Former Mariners reliever central to Teoscar Hernández trade is calling it a career

His 2022 surge helped power the Mariners back to October and convinced Toronto to pay up.
Toronto Blue Jays v Philadelphia Phillies
Toronto Blue Jays v Philadelphia Phillies | Hunter Martin/GettyImages

Erik Swanson was never the loudest name in any blockbuster, but he always seemed to be standing right next to the headline. For Seattle Mariners fans, his career is tied to one of the more memorable “win-now” swings of the last decade — the trade that brought Teoscar Hernández to Seattle and shipped Swanson to Toronto as the key bullpen piece going the other way. 

On Nov. 20, the right-hander stepped out of that supporting-cast role one last time, announcing on Instagram that he’s retiring from professional baseball and closing the book on a sneaky eventful seven-year run in the majors.

Erik Swanson retires after quietly shaping Mariners and Blue Jays bullpens

It’s a fittingly understated exit for a pitcher who made a living in the margins where front offices build contenders. Swanson’s name popped up over and over again in the transaction crawl: part of a deal involving Carlos Beltrán early in his career, later included in the package that sent James Paxton to the Yankees, and eventually headlining the return when the Blue Jays moved Hernández to Seattle. You don’t get moved that many times unless teams are convinced you can help them win — and for a pretty solid stretch, Swanson absolutely did.

The version Mariners fans will hang onto is the 2022 Erik Swanson, the year he finally stopped bouncing between roles and just became a problem for opposing hitters. Once Seattle committed to him in the late innings, he started blowing guys up with that riding four-seamer and a splitter that fell off the table at the last second. The result was one of the filthiest relief seasons in the league — a 1.74 ERA and a steady hand in a bullpen that helped nudge the Mariners back into the postseason picture.

Swanson’s run in Toronto drove home how unforgiving life can be for modern relievers. The Blue Jays leaned on him for leverage innings and traffic-heavy situations, but over time the mileage started to catch up. A balky arm and a right forearm issue threw his 2025 completely off schedule. He began the season on the injured list, came back without his usual edge, and never really settled in before the club designated him for assignment after posting an inflated 15.19 ERA over six games.

Taken as a whole, though, Swanson’s career looks a lot better than that final line in Toronto.
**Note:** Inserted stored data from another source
Relaxed point defects in Mg2OsH6 (Fm-3m)

Each is one defect in a periodic cell, named by the atoms that it adds and removes. Nearby atoms may have rearranged, and its site needn't be the most stable one. Unless it was free, the lattice is the bulk crystal's, which may come from another functional.

Li in place of one Mg atom (H78LiMg25Os13, charge +3), loosely relaxed in r2SCAN:
117
Lattice="9.9655 -3.3218 0 0 -9.9655 -3.3218 -3.3218 0 -9.9655" pbc="T T T"
Os -3.157 -9.959 -13.081
H -0.122 -8.507 -12.403
H 0.195 -10.395 -12.238
Mg 1.946 -8.221 -11.654
Li -2.06 -7.784 -11.682
H 3.252 -9.979 -11.59
H -2.104 -9.769 -11.619
Mg 5.056 -8.283 -11.554
Mg 4.925 -11.467 -11.46
H 6.554 -9.804 -11.547
H 0.004 -6.298 -11.502
Os -0.34 -9.588 -10.933
H -0.717 -8.138 -10.247
H 1.071 -9.406 -10.104
H 5.214 -3.355 -10.132
H -1.65 -3.426 -9.978
Os 0.044 -3.391 -9.974
H 1.732 -3.375 -9.992
H 3.211 -11.588 -9.941
H 6.611 -11.571 -9.94
H 4.87 -9.924 -9.87
Os 6.557 -9.872 -9.856
H 3.369 -8.313 -9.887
H 1.688 -6.65 -9.929
Os 3.379 -6.619 -9.907
H 5.068 -6.599 -9.889
H -1.721 -6.514 -9.866
H 3.397 -4.928 -9.915
H 6.583 -8.193 -9.839
H 0.048 -5.058 -9.752
H 6.782 -5.002 -9.749
H -1.019 -9.88 -9.434
H 5.941 -3.271 -8.358
Mg 1.748 -1.733 -8.444
Mg 5.014 -11.616 -8.281
H 3.235 -10.032 -8.325
Mg -1.797 -8.191 -8.309
H 0.058 -6.809 -8.324
Mg -1.64 -5.05 -8.266
Mg 1.66 -4.962 -8.277
H 3.336 -3.337 -8.275
H 0.072 -3.21 -8.287
Mg -1.68 -1.982 -8.35
H 6.578 -9.932 -8.173
Mg 5.018 -8.318 -8.248
H 6.66 -6.713 -8.246
H 3.364 -6.582 -8.217
Mg 4.944 -5.074 -8.152
Mg 1.85 -8.144 -8.146
H -0.112 -1.177 -7.099
H 8.32 -10.017 -6.673
H 3.359 -8.301 -6.671
H 0.018 -5.016 -6.694
H 6.696 -11.618 -6.625
H 1.617 -9.969 -6.585
Os 3.31 -9.984 -6.631
H 5.002 -9.987 -6.624
H 0.042 -8.405 -6.582
Os 0.04 -6.71 -6.631
H 1.732 -6.657 -6.558
H 4.985 -6.693 -6.558
Os 6.677 -6.655 -6.559
H 6.677 -4.956 -6.622
H 1.593 -3.318 -6.611
Os 3.287 -3.317 -6.583
H 6.697 -8.341 -6.549
H 3.326 -5.013 -6.542
H -1.591 -3.312 -6.55
H 4.976 -3.306 -6.546
Mg 5.037 -11.658 -4.986
Mg 8.31 -11.564 -5.014
H 6.804 -9.995 -5.004
Mg 8.358 -8.344 -4.953
Mg 1.653 -5.034 -4.953
H 0.032 -3.254 -4.997
H 6.671 -3.341 -4.997
H 3.39 -9.891 -4.943
Mg 5.043 -8.372 -4.949
Mg 1.73 -8.259 -4.948
H 6.617 -6.669 -4.873
H 0.008 -6.635 -4.94
Mg 5.001 -5.004 -4.938
H 3.352 -3.345 -4.895
H -0.036 -10.016 -4.752
H 3.401 -7.069 -4.819
Mg 8.137 -5.15 -4.789
Mg 1.889 -1.874 -4.743
H 1.666 -9.996 -3.812
H 3.401 -5.132 -3.57
H 5.056 -10.011 -3.473
H 6.788 -11.692 -3.317
Os 6.734 -9.997 -3.32
H 6.744 -8.307 -3.335
H 8.312 -6.648 -3.281
H 0.011 -4.977 -3.315
H 1.72 -3.398 -3.262
Os 0.032 -3.291 -3.3
H 5.013 -3.331 -3.283
Os 6.705 -3.341 -3.301
H 8.402 -3.335 -3.33
H 0.041 -1.592 -3.277
H 8.415 -9.965 -3.201
H 0.099 -8.278 -3.221
H 5.04 -6.774 -3.167
Os 3.349 -6.715 -3.154
H 1.657 -6.62 -3.23
H 6.641 -5.03 -3.25
H 3.364 -1.709 -3.202
H 3.361 -3.568 -1.69
Mg 1.772 -1.773 -1.665
H 6.734 -6.625 -1.63
Mg 8.297 -5.055 -1.644
Mg 1.669 -5.011 -1.562
Mg 5.007 -5.013 -1.586
H 0.032 -3.327 -1.607
H 6.721 -3.334 -1.611
H 3.356 -1.722 -0.239

Li in place of one Mg atom (H78LiMg25Os13, atomic moments summing to 0.8 μB), loosely relaxed in r2SCAN:
117
Lattice="9.9655 -3.3218 0 0 -9.9655 -3.3218 -3.3218 0 -9.9655" pbc="T T T"
Li -1.696 -8.239 -11.664
Mg 1.651 -8.234 -11.665
Mg 5.062 -11.628 -11.635
H 3.372 -9.98 -11.618
H 6.687 -9.986 -11.628
Mg 4.982 -8.321 -11.621
H -0.027 -6.666 -11.625
H -0.125 -9.892 -11.524
H 1.697 -9.979 -10.35
H -1.557 -9.889 -10.082
H 3.341 -11.613 -9.977
H 6.668 -11.633 -9.976
H 4.939 -9.959 -9.993
H 3.295 -8.319 -9.982
H 6.639 -8.256 -9.968
H 1.628 -6.606 -9.995
Os 3.314 -6.63 -9.975
H 5.001 -6.648 -9.956
H -0.008 -4.995 -9.985
H 6.627 -5.038 -9.974
H 3.324 -4.944 -9.969
H -1.683 -3.314 -9.996
Os 0.004 -3.308 -9.962
H 4.943 -3.314 -9.96
Os 0.099 -9.989 -9.867
Os 6.624 -9.942 -9.939
H 0.104 -8.307 -9.867
H -1.65 -6.653 -9.942
H 1.691 -3.333 -9.948
H 0.013 -1.617 -9.948
H 3.411 -9.976 -8.369
Mg 5.003 -11.638 -8.344
H -0.382 -9.969 -8.27
H 6.594 -9.944 -8.252
Mg 4.993 -8.288 -8.338
Mg -1.695 -8.227 -8.315
Mg 1.688 -8.214 -8.267
H 0.009 -6.605 -8.33
H 3.313 -6.626 -8.286
H 6.666 -6.636 -8.334
Mg -1.668 -4.972 -8.314
Mg 1.664 -4.975 -8.308
Mg 4.998 -4.969 -8.32
H -0.024 -3.326 -8.275
H 3.363 -3.329 -8.343
H 6.698 -3.314 -8.298
Mg 1.722 -1.721 -8.341
Mg -1.677 -1.649 -8.328
Os 3.271 -9.97 -6.689
H 8.274 -9.937 -6.651
H -0.024 -8.321 -6.662
H 3.302 -8.283 -6.68
H 4.968 -6.619 -6.676
H 3.327 -5.022 -6.661
H 1.647 -3.34 -6.675
Os 3.334 -3.335 -6.658
H 6.649 -11.592 -6.642
H 4.956 -9.982 -6.624
H 6.618 -8.322 -6.648
H 1.684 -6.653 -6.615
Os -0.004 -6.633 -6.643
Os 6.656 -6.635 -6.646
H 0.019 -4.947 -6.63
H 6.683 -4.945 -6.644
H -1.623 -3.342 -6.629
H 5.023 -3.341 -6.637
H 0.044 -1.709 -6.597
H 1.595 -9.941 -6.512
Mg 4.987 -11.641 -4.99
Mg 8.311 -11.642 -4.983
H -0.02 -9.974 -5.03
H 3.384 -9.967 -5.004
H 6.589 -9.961 -5.025
Mg 4.981 -8.28 -4.977
Mg 8.304 -8.323 -4.986
H -0.016 -6.654 -4.956
H 3.349 -6.647 -5.037
H 6.634 -6.647 -4.959
Mg 1.672 -5.02 -4.977
Mg 4.979 -4.987 -4.987
H 0.016 -3.371 -5.006
H 3.324 -3.348 -4.969
H 6.711 -3.315 -5.021
Mg 1.638 -8.298 -4.907
Mg 8.28 -5.05 -4.941
Mg 1.703 -1.789 -4.943
H 8.324 -9.987 -3.362
H 4.954 -3.296 -3.386
H 6.638 -11.657 -3.343
H 1.678 -9.975 -3.332
H 4.946 -9.954 -3.286
Os 6.636 -9.97 -3.335
H 0.03 -8.305 -3.303
H 3.308 -8.321 -3.312
H 6.656 -8.282 -3.323
H 1.662 -6.653 -3.333
H 8.274 -6.665 -3.329
Os 3.352 -6.629 -3.349
H 5.038 -6.637 -3.318
H -0.009 -5.038 -3.308
H 6.634 -5.002 -3.329
H 3.337 -4.943 -3.328
Os -0.005 -3.352 -3.32
H 1.683 -3.372 -3.279
Os 6.642 -3.314 -3.331
H 8.324 -3.33 -3.271
H 0.003 -1.663 -3.328
H 3.265 -1.692 -3.35
H 6.665 -6.627 -1.696
Mg 1.658 -5.055 -1.662
Mg 4.972 -4.977 -1.679
Mg 8.308 -4.978 -1.65
H 3.336 -3.303 -1.686
H -0.025 -3.344 -1.633
H 6.595 -3.322 -1.645
Mg 1.624 -1.683 -1.644
Os 9.951 -3.351 -0.023

Li in place of one Mg atom (H78LiMg25Os13, charge +2, atomic moments summing to 0.7 μB), loosely relaxed in r2SCAN:
117
Lattice="9.9655 -3.3218 0 0 -9.9655 -3.3218 -3.3218 0 -9.9655" pbc="T T T"
H -2.096 -9.852 -12.052
H 0.027 -10.611 -11.809
H -0.052 -8.452 -11.848
Mg 1.99 -8.193 -11.659
Li -1.991 -7.955 -11.652
H 3.356 -9.949 -11.598
H 6.59 -9.884 -11.583
Mg 5.079 -8.284 -11.577
Mg 4.952 -11.508 -11.526
H 0.018 -6.262 -11.503
Os -0.056 -9.735 -10.416
H 1.569 -9.776 -10.139
H 5.037 -3.33 -10.091
H 3.275 -11.593 -9.983
H 6.636 -11.614 -9.962
H 1.688 -6.634 -9.958
H -1.67 -3.392 -9.983
Os 0.02 -3.351 -9.973
H 1.709 -3.329 -9.981
H 4.913 -9.936 -9.899
Os 6.599 -9.916 -9.889
H 3.386 -8.305 -9.894
H 6.624 -8.232 -9.875
H -1.672 -6.623 -9.918
Os 3.381 -6.614 -9.921
H 5.066 -6.609 -9.89
H 6.698 -5.016 -9.898
H 3.377 -4.927 -9.93
Os -3.279 -0.008 -9.9
H 0.044 -5.022 -9.796
H -1.401 -9.892 -9.451
H 0.018 -8.344 -9.481
H 3.275 -10.031 -8.351
H 6.064 -3.314 -8.367
Mg -1.679 -1.871 -8.352
Mg 1.741 -1.724 -8.392
Mg 4.997 -11.625 -8.29
Mg 4.999 -8.319 -8.277
Mg -1.734 -8.194 -8.283
Mg 1.711 -8.238 -8.271
H 6.654 -6.679 -8.283
H 0.042 -6.595 -8.29
Mg -1.647 -5.016 -8.285
Mg 1.66 -4.971 -8.278
H 3.352 -3.353 -8.295
H 0.036 -3.222 -8.28
H 6.616 -9.949 -8.205
H 3.323 -6.595 -8.236
Mg 4.93 -5.062 -8.208
Os 3.3 -9.97 -6.661
H 0.013 -8.343 -6.672
H 3.318 -8.287 -6.737
H 6.677 -4.932 -6.654
H 6.648 -11.607 -6.638
H 1.603 -9.957 -6.643
H 4.99 -9.972 -6.644
H 8.304 -9.951 -6.64
H 6.667 -8.316 -6.582
H 4.974 -6.656 -6.582
Os 0.027 -6.646 -6.608
H 1.719 -6.64 -6.579
Os 6.667 -6.629 -6.597
H 0.024 -4.957 -6.596
H -1.603 -3.305 -6.592
H 1.607 -3.301 -6.634
Os 3.3 -3.318 -6.604
H 4.986 -3.324 -6.566
H 3.316 -5.013 -6.537
H 0.09 -1.275 -6.453
Mg 4.997 -11.634 -4.987
Mg 8.295 -11.569 -5.002
H 6.704 -9.985 -5.012
H 3.353 -9.869 -4.97
Mg 5.031 -8.36 -4.984
Mg 8.344 -8.308 -4.968
Mg 1.688 -8.247 -5.008
Mg 1.647 -4.997 -4.963
Mg 5.017 -4.992 -4.956
H 0.029 -3.291 -5.017
H 6.609 -3.333 -5.001
H -0.182 -9.977 -4.908
H 0.01 -6.679 -4.916
H 6.639 -6.63 -4.908
Mg 8.217 -5.046 -4.887
H 3.316 -3.29 -4.915
Mg 1.769 -1.74 -4.897
H 3.384 -7.147 -4.792
H 1.574 -9.989 -3.889
H 3.38 -5.162 -3.597
H 5.002 -9.941 -3.364
H 6.759 -8.281 -3.355
H 8.364 -3.305 -3.368
H 6.694 -11.661 -3.323
Os 6.696 -9.969 -3.324
H 8.382 -9.984 -3.28
H 0.022 -8.288 -3.261
H 8.309 -6.628 -3.323
H 0.016 -4.986 -3.311
H 6.656 -5.02 -3.279
H 1.721 -3.368 -3.315
Os 0.03 -3.297 -3.326
H 4.976 -3.347 -3.276
Os 6.667 -3.33 -3.312
H 0.024 -1.6 -3.335
H 1.66 -6.702 -3.204
H 5.045 -6.738 -3.175
H 3.336 -1.696 -3.248
Os 3.352 -6.724 -3.141
Mg 8.306 -5.023 -1.657
H 3.342 -3.505 -1.692
Mg 1.745 -1.771 -1.718
H 6.765 -6.612 -1.646
Mg 1.669 -5.035 -1.581
Mg 5.014 -4.982 -1.596
H 0.031 -3.314 -1.635
H 6.707 -3.314 -1.623
H 3.307 -1.67 -0.199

Over seven seasons with the Mariners and Blue Jays, he finished with an 11–16 record, a 4.20 ERA, and 281 strikeouts in 266 innings. He pitched in the postseason, helped shepherd the Mariners out of their rebuild and back into relevance, and filled exactly the role contenders are constantly searching for: a leverage reliever you can hand the ball to without flinching. He might not have been a closer with a marketing campaign, but managers kept giving him the phone when the game was on the line.

And that’s probably how he’ll be remembered in Seattle — not just as “the guy in the Teoscar trade,” but as one of the more successful bullpen projects of the franchise’s recent era, a reminder that player development wins can come from unexpected places. The Hernández deal never truly blossomed into the long-term win either side hoped for, but Swanson’s part of it underscored just how valuable a late-blooming reliever can be in a team’s competitive cycle.